[Dev] Repository Performance

Brett Wooldridge bwooldridge at alterpoint.com
Tue Dec 18 20:39:42 CST 2007


I was performing some benchmarking over the weekend around scalability, and particularly around the Subversion repository.  Both Dylamite and I had noticed "throttling" during large scale backups, and the bottleneck always pointed to Subversion.  In particular, part of the bottleneck is creating and committing into the repository the directory structure which contains the configs for a device.  So, I made a change to create and commit this structure at the time that the device is created rather than lazily at backup time - shaving at least part of the time off of the initial backup.  Of course, I didn't want to impact our stellar import speed (40,000 devices in 30 seconds), so I queue up the requests to create/commit the structures and a thread works them off in the background.

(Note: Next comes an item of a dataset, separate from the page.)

9.2, 37.09], [4.25, 9.17, 37.1], [5.78, 2.35, 36.72], [0.6, 5.25, 36.71], [5.23, 6.14, 35.38], [5.81, 9.18, 35.11], [4.34, 2.56, 34.83], [1.37, 2.51, 34.96], [2.79, 4.37, 34.83], [2.18, 7.3, 34.45], [3.84, 7.94, 33.36], [5.96, 2.91, 32.93], [1.91, 4.31, 32.73], [1.57, 13.57, 52.56], [0.07, 15.1, 52.13], [4.51, 0.3, 52.59], [2.93, 9.26, 51.07], [2.68, 13.05, 50.8], [1.42, 14.96, 50.26], [4.39, 14.8, 50.53], [3.0, 16.81, 50.06], [0.56, 11.09, 49.82], [4.98, 11.99, 48.73], [5.85, 15.0, 48.48], [1.38, 16.9, 48.22], [4.34, 16.77, 48.14], [2.78, 10.02, 47.83], [2.04, 12.98, 47.65], [3.51, 13.97, 46.52], [2.78, 16.92, 46.3], [4.23, 10.1, 45.96], [1.25, 10.1, 45.97], [5.77, 11.95, 45.63], [0.52, 14.9, 45.41], [5.04, 15.91, 44.29], [2.78, 10.2, 44.08], [4.31, 12.04, 43.74], [1.31, 12.04, 43.75], [2.78, 13.88, 43.4], [2.04, 16.84, 43.18], [3.51, 0.52, 42.07], [5.77, 12.13, 41.86], [4.23, 13.97, 41.52], [1.25, 13.97, 41.53], [5.77, 15.81, 41.18], [3.51, 10.11, 40.97], [2.04, 11.11, 39.85], [2.78, 14.07, 39.64], [4.31, 15.9, 39.3], [1.31, 15.9, 39.3], [2.78, 0.43, 38.96], [5.03, 12.05, 38.74], [0.49, 13.02, 37.56], [5.77, 15.98, 37.39], [4.22, 0.53, 37.05], [1.27, 0.5, 37.05], [2.74, 11.01, 36.72], [3.44, 14.0, 36.51], [1.9, 14.89, 35.38], [2.8, 0.62, 35.18], [1.17, 11.19, 34.78], [4.25, 11.02, 34.9], [5.49, 12.89, 34.49], [4.84, 15.86, 34.41], [0.18, 17.17, 33.54], [2.7, 10.56, 33.01], [3.81, 12.87, 32.77]], "relaxed_positions_A": [[1.5, 6.5, 8.13], [4.49, 6.49, 8.13], [0.0, 3.57, 8.32], [2.99, 0.75, 8.32], [1.45, 8.42, 7.89], [1.54, 4.57, 7.89], [4.53, 8.42, 7.89], [4.45, 4.57, 7.89], [2.99, 6.36, 9.44], [0.0, 6.63, 9.44], [2.99, 4.29, 9.28], [0.0, 0.03, 9.28], [2.99, 2.26, 9.47], [5.98, 2.07, 9.47], [4.49, 2.16, 10.98], [1.5, 2.16, 10.98], [2.99, 7.51, 11.01], [0.0, 5.48, 11.02], [4.38, 4.27, 10.93], [4.59, 0.06, 10.93], [1.6, 4.27, 10.93], [1.39, 0.06, 10.93], [5.98, 2.04, 12.41], [2.99, 2.29, 12.41], [0.0, 0.0, 12.49], [2.99, 4.33, 12.49], [0.0, 6.62, 12.59], [2.99, 6.37, 12.59], [1.5, 6.49, 14.05], [4.49, 6.49, 14.05], [0.0, 3.11, 14.05], [2.99, 1.22, 14.05], [1.4, 8.65, 14.05], [1.59, 4.34, 14.05], [4.59, 8.65, 14.05], [4.39, 4.34, 14.05], [2.99, 6.37, 15.5], [5.98, 6.62, 15.5], [2.99, 4.33, 15.61], [5.98, 0.0, 15.61], [2.99, 2.29, 15.71], [5.98, 2.04, 15.71], [4.49, 2.16, 17.16], [1.5, 2.16, 17.16], [2.99, 7.44, 17.16], [0.0, 5.55, 17.16], [4.39, 4.32, 17.16], [4.59, 0.01, 17.16], [1.59, 4.32, 17.16], [1.4, 0.01, 17.16], [0.0, 2.04, 18.62], [2.99, 2.29, 18.62], [0.0, 0.0, 18.72], [2.99, 4.33, 18.72], [5.98, 6.62, 18.83], [2.99, 6.37, 18.83], [1.5, 6.49, 20.28], [4.49, 6.49, 20.28], [5.98, 3.11, 20.28], [2.99, 1.22, 20.28], [1.4, 8.65, 20.28], [1.59, 4.34, 20.28], [4.59, 8.65, 20.28], [4.39, 4.34, 20.28], [2.99, 6.37, 21.74], [5.98, 6.62, 21.74], [2.99, 4.33, 21.84], [0.0, 0.0, 21.84], [2.99, 2.29, 21.95], [0.0, 2.04, 21.95], [4.49, 2.16, 23.4], [1.5, 2.16, 23.4], [2.99, 7.44, 23.4], [0.0, 5.55, 23.4], [4.39, 4.32, 23.4], [4.59, 0.01, 23.4], [1.59, 4.32, 23.4], [1.4, 0.01, 23.4], [0.0, 2.04, 24.85], [2.99, 2.29, 24.85], [0.0, 0.0, 24.96], [2.99, 4.33, 24.96], [0.0, 6.62, 25.07], [2.99, 6.37, 25.07], [1.49, 6.52, 26.49], [4.49, 6.5, 26.52], [5.96, 3.1, 26.51], [2.98, 1.23, 26.51], [1.38, 8.67, 26.56], [1.58, 4.28, 26.5], [4.62, 8.65, 26.53], [4.37, 4.3, 26.5], [2.95, 6.33, 27.88], [0.01, 6.58, 27.93], [2.96, 4.29, 28.04], [5.96, 0.04, 28.03], [3.03, 2.23, 28.26], [5.97, 2.09, 28.23], [4.54, 2.2, 29.71], [1.52, 2.07, 29.6], [3.11, 7.54, 29.41], [0.03, 5.46, 29.53], [4.33, 4.45, 29.5], [4.79, 0.11, 29.74], [1.62, 4.16, 29.66], [1.51, 17.25, 29.35], [0.86, 1.46, 31.33], [4.06, 2.89, 31.5], [0.54, 16.72, 31.11], [3.02, 4.6, 31.14], [5.68, 6.12, 31.3], [2.58, 6.54, 31.01], [1.5, 15.16, 8.13], [4.49, 15.15, 8.13], [0.0, 12.23, 8.32], [2.99, 9.41, 8.32], [1.45, 17.08, 7.89], [1.54, 13.23, 7.89], [4.53, 17.08, 7.89], [4.45, 13.23, 7.89], [2.99, 15.02, 9.44], [0.0, 15.29, 9.44], [2.99, 12.95, 9.28], [0.0, 8.69, 9.28], [2.99, 10.92, 9.47], [5.98, 10.72, 9.47], [4.49, 10.82, 10.98], [1.5, 10.82, 10.98], [2.99, 16.17, 11.01], [0.0, 14.14, 11.02], [4.38, 12.93, 10.93],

For my test I created 100,000 devices and then monitored the repository activity to see how long it would take to drain the queue (create/commit ~140,000 directories).  Much to my chagrin (or should I say astonishment) after leaving the house and running various errands, I returned to the server still chugging away.  In all it took Subversion two hours to commit.  Granted, this is a one-time hit that occurs the first time that devices are created, but it does not bode well in general for Subversion performance.  The great thing about Subversion for us was the availability of Java bindings which sit right on top of their native libraries.  Unfortunately, the convenience of these bindings is largely outweighed by the poor performance of Subversion.

Obviously, this isn't much of an issue now with most users having only a few thousand devices, but it presents a long term barrier to scalability and one I intend to get out in front of.  Fortunately, the API that our Configuration Store presents a repository implementation-agnostic view of the revision store so when we decide to swap out the underlying backend it will have no visible effect on existing clients or scripts.  However, I'm going to take it one step further and internally make the repository implementation an OSGi Fragment.  But doing so, both the external and internal contracts will be defined via interfaces and by merely dropping in a different fragment (bundle), the underlying repository implementation can be swapped.

In surveying the version store landscape two things became clear.  First, Subversion has gained a reputation of being "a pig" (to use someone else's characterization).  Second, the Git repository created by Linus Torvalds after the Linux kernal project got burned by BitKeeper is bar-none the most advanced SCM for open source development out there.  On the topic of the first, here's a blog page from the Architect of Site5 (web hosting company) about their results of using Subversion and ultimately replacing it with their own homegrown (http://www.karmiccoding.com/articles/2006/02/22/on-performance-sometimes-the-wheel-just-aint-up-to-scratch).  Worth a read if you're an architecty kind of person, but he high-level is this:

Populating large repository (several gigabytes, thousands of files):   Subversion about 2 hours, homegrown about 126 seconds
Sweeping same repository for changes:   Subversion about 38 minutes, homegrown about 81 seconds
Sweeping smaller repositories:  Subversion about 15 seconds, homegrown less than 1 second

When reading some comparisons of Git to other SCM solutions, I came across some interesting numbers.  The Mozilla project's CVS repository is about 3 GB; its about 12 GB in Subversion's fsfs format.  In Git its around 300 MB.  The unfortunate thing (for us) with Git is that it is GPL.  However, the fortunate thing for us is that it owes it's performance and high compression largely to the libXDiff library, which is LGPL.  I'm going to run some experiments with libXDiff to gauge the feasibility of using it as replacement for Subversion within ZipTie.  libXDiff is simply the most advanced general purpose differencing engine available (http://www.xmailserver.org/xdiff-lib.html).  I'll be sure to update you with my findings.

Kudos to all those who stuck through reading this far!